So maybe kvm_get_supported_feature_msrs() really is unnecessary?

We seem to have two alternatives:
* calling KVM_GET_MSRS for all MSRs only once, at
  kvm_get_supported_feature_msrs() (as I had suggested
  previously);
* calling KVM_GET_MSRS for one MSR unconditionally here, but
  _not_ treating 0 as a fatal error.

I prefer the former, but I would be OK with both alternatives.
Note that we need to check for KVM capabilities in both cases.


> > 
> > > +    if (i >= kvm_feature_msrs->nmsrs) {
> > > +        fprintf(stderr, "Requested MSR (index= %d) is not supported.\n", index);
> > 
> > This error message is meaningless for QEMU users.  Do we really
> > need to print it?
> > 
> > > +        return 0;
> > 
> > Returning 0 for MSRs that are not supported is probably OK, but
> > we need to see this function being used, to be sure (I didn't
> > look at all the patches in this series yet).
> > 
> > > +    }
> > > +
> > > +    msr_data.info.nmsrs = 1;
> > > +    msr_data.entries[0].index = index;
> > > +
> > > +    ret = kvm_ioctl(s, KVM_GET_MSRS, &msr_data);
> > > +
> > > +    if (ret != 1) {
> > > +        fprintf(stderr, "KVM get MSR (index=0x%x) feature failed, %s\n",
> > > +            index, strerror(-ret));
> > > +        exit(1);
> > 
> > I'm not a fan of APIs that write to stdout/stderr or exit(),
> > unless they are clearly just initialization functions that should
> > never fail in normal circumstances.
> > 
> > But if you call KVM_GET_MSRS for all MSRs at
> > kvm_get_supported_feature_msrs() below, this function would never
> > need to report an error.
> > 
> > We are already going through the trouble of allocating
> > kvm_feature_msrs in kvm_get_supported_feature_msrs() anyway.
> 
> I had looked into KVM KVM_GET_MSRS handling, though less likely, still
> have changes copy_from/to_user() fail.
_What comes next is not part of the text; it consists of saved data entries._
Compound  Space group  Method  Arithmetic mean of the Voigt and Reuss shear moduli [GPa]  E_Hill [GPa]  νH  Isotropic aggregate VP [km/s]  Aggregate shear-wave velocity VS [km/s]  Debye temperature derived from elastic moduli [K]
PbTa3  I-42m  PET-MAD-S 1.6 (machine-learned potential)  66.09  170.9  0.293  3.810  2.061  252.2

Computed values

We ran r2SCAN+rVV10 on GeIn₄STe₆ in P3̄m1, #164 (lattice parameters set to GeSc₄STe₆ values) (remark: without LO-TO splitting) and found that its maximum zone-center phonon frequency (no LO-TO splitting) is 208 1/cm.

Computed values

We ran PBEsol on HgLi2Se4Si [I-42m, no. 121] and found that its B0 is 38 GPa.
We ran MACE-MPA-0 (machine-learned potential) on Mg4IrCuGe2 [P-6m2] and found that its B0 is 79 GPa.
We ran SevenNet-l3i5 (machine-learned potential) on Cd5OSe4 [I-4m2, no. 119] and found that its B0 is 51 GPa.
When HfSSe3Sn [P3m1, no. 156] is calculated with PET-OMat-S+D3(BJ) (machine-learned potential), the B0 is 38 GPa.
When Al3Nb2Ru [P63/mmc, no. 194] is calculated with PBEsol, the B0 is 178 GPa.
When MgCoNi2C [P4/mmm] is calculated with r2SCAN, the B0 is 198 GPa.
We ran AFQMC on zincblende magnesium telluride and found that its B0 is 40 GPa.
When AuHNaPS4 [P1, no. 1] is calculated with PBEsol, the B0 is 10 GPa.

Computed values

Task: estimate the hybrid DFT (HSE06) result for La2FeAlO6 (I4/m) (remark: not the ground state; doubtful).
Answer: calculated maximum bandgap in the neighbourhood of the Fermi energy 3.503 eV

Task: estimate the hybrid DFT (HSE06) result for Bi_As in Th3P4-type Th₃As₄ (12.5% Bi substitution).
Answer: calculated maximum bandgap in the neighbourhood of the Fermi energy 0.416 eV and calculated ε(lowest unoccupied) − ε(highest occupied) 0.416 eV
In the lab, undoped Th3As4 (I-43d) shows a band gap of 0.39 eV (experimental value quoted from Schoenes et al.).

According to harmonic transition-state theory on optB88-vdW//rev-vdW-DF2, AlH2F(ads) → AlHF(ads) + H(ads) on the Ru(0001) surface (remark: the same calculation in rev-vdW-DF2 missed its lab check on barriers) has a log10 of the backward rate constant in site⁻¹ s⁻¹ at 300 °C and unit coverages of 12.6 and a log10 of the reactive uptake coefficient per gas-surface collision at T = 300 °C of 0.0.

At the harmonic transition-state theory on optB88-vdW//rev-vdW-DF2 level, *Mo(CH3)Cl4 + *H → *MoCl4 + *CH4 on Mo(110) (remark: the same calculation in rev-vdW-DF2 missed its lab check on barriers; the path may rise further; only an estimate, as no saddle converged; a reactant or product has no intact minimum; further bonds break past the saddle) shows a log10 of the backward rate constant in site⁻¹ s⁻¹ at 300 °C and unit coverages of 2.4.

At the harmonic transition-state theory on RPBE//rev-vdW-DF2 level, Al(C2H5)2(acac)* → Al(C2H5)2* + acac* on IrAl(110) (Al/Ir termination) (acac: acetylacetonate) (remark: the barrier may be far too high, as the path may not begin at the reactant's lowest pose) shows a log10 of the backward rate constant in site⁻¹ s⁻¹ at 300 °C and unit coverages of 9.7 and a log10 of the reactive uptake coefficient per gas-surface collision at T = 300 °C of -18.0.

According to harmonic transition-state theory on optB88-vdW//rev-vdW-DF2, CH3O(ads) → CH3(ads) + O(ads) on Si-terminated NbSi2(10-12) (remark: the same calculation in rev-vdW-DF2 missed its lab check on barriers; the surface itself rearranges; a structure isn't fully relaxed) has a log10 of the backward rate constant in site⁻¹ s⁻¹ at 300 °C and unit coverages of -8.4.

Therefore I added the check and
> warning here, in that seldom case happens.
> 
> exit() or not, I'm also not sure. Seems not necessary, while my usual
> programming philosophy is never let wrong goes further. For in the case
> of ioctl(KVM_GET_MSRS) returns failure, something goes wrong underlying,
> I would prefer to let user know this, rather than let it pass and goes
> further.

We probably have no option other than exiting if KVM_GET_MSRS
returns an unexpected error.  It's just that I find the code
harder to review, because we need to be sure this won't terminate
QEMU under normal circumstances.

But if you demonstrate that all errors here are truly fatal and
unexpected, calling exit() may be OK.  (See the
KVM_CAP_GET_MSR_FEATURES comment below for one example where
exiting is not going to be OK.)

Proper error reporting using Error** would be even better than
exiting, but considering that none of the functions at i386/cpu.c
return errors using Error**, I won't force you to do that.


> > 
[...]
> > > +        struct kvm_msr_list msr_list;
> > > +
> > > +        kvm_supported_feature_msrs++;
> > > +
> > > +        msr_list.nmsrs = 0;
> > > +        ret = kvm_ioctl(s, KVM_GET_MSR_FEATURE_INDEX_LIST, &msr_list);
> > > +        if (ret < 0 && ret != -E2BIG) {
> > > +            return ret;
> > 
> > What if the host KVM version doesn't support
> > KVM_GET_MSR_FEATURE_INDEX_LIST?
> 
> Going to add kvm_check_extension(s, KVM_CAP_GET_MSR_FEATURES) before
> this ioctl. if not support, return -1. (Then the kvm_init will fail and
> exit.)

We don't want QEMU to refuse to run if the kernel doesn't have
KVM_CAP_GET_MSR_FEATURES.  We can treat missing capability as
equivalent to returning an empty list of MSRs.
Robert Hoo Aug. 23, 2018, 6:28 a.m. | #4
On Sat, 2018-08-18 at 12:05 -0300, Eduardo Habkost wrote:

> > > >  
> > > >  int kvm_has_pit_state2(void)
> > > >  {
> > > > @@ -420,6 +421,41 @@ uint32_t kvm_arch_get_supported_cpuid(KVMState *s, uint32_t function,
> > > >      return ret;
> > > >  }
> > > >  
> > > > +uint32_t kvm_arch_get_supported_msr_feature(KVMState *s, uint32_t index)
> > > > +{
> > > > +    struct {
> > > > +        struct kvm_msrs info;
> > > > +        struct kvm_msr_entry entries[1];
> > > > +    } msr_data;
> > > > +    uint32_t ret;
> > > > +
> > > > +    /*Check if the requested feature MSR is supported*/
> > > > +    int i;
> > > > +    for (i = 0; i < kvm_feature_msrs->nmsrs; i++) {
> > > > +        if (index == kvm_feature_msrs->indices[i]) {
> > > > +            break;
> > > > +        }
> > > > +    }
> > > 
> > > We are duplicating the logic that's already inside KVM (checking
> > > the list of supported MSRs and returning an error).  Can't we
> > > make this simpler and just remove this check?  If the MSR is not
> > > supported, KVM_GET_MSRS would just return 0.
> > 
> > Yes, seems dup. but if we remove this hunk, the
> > kvm_get_supported_feature_msrs() is unnecessary at all.
> 
> So maybe kvm_get_supported_feature_msrs() really is unnecessary?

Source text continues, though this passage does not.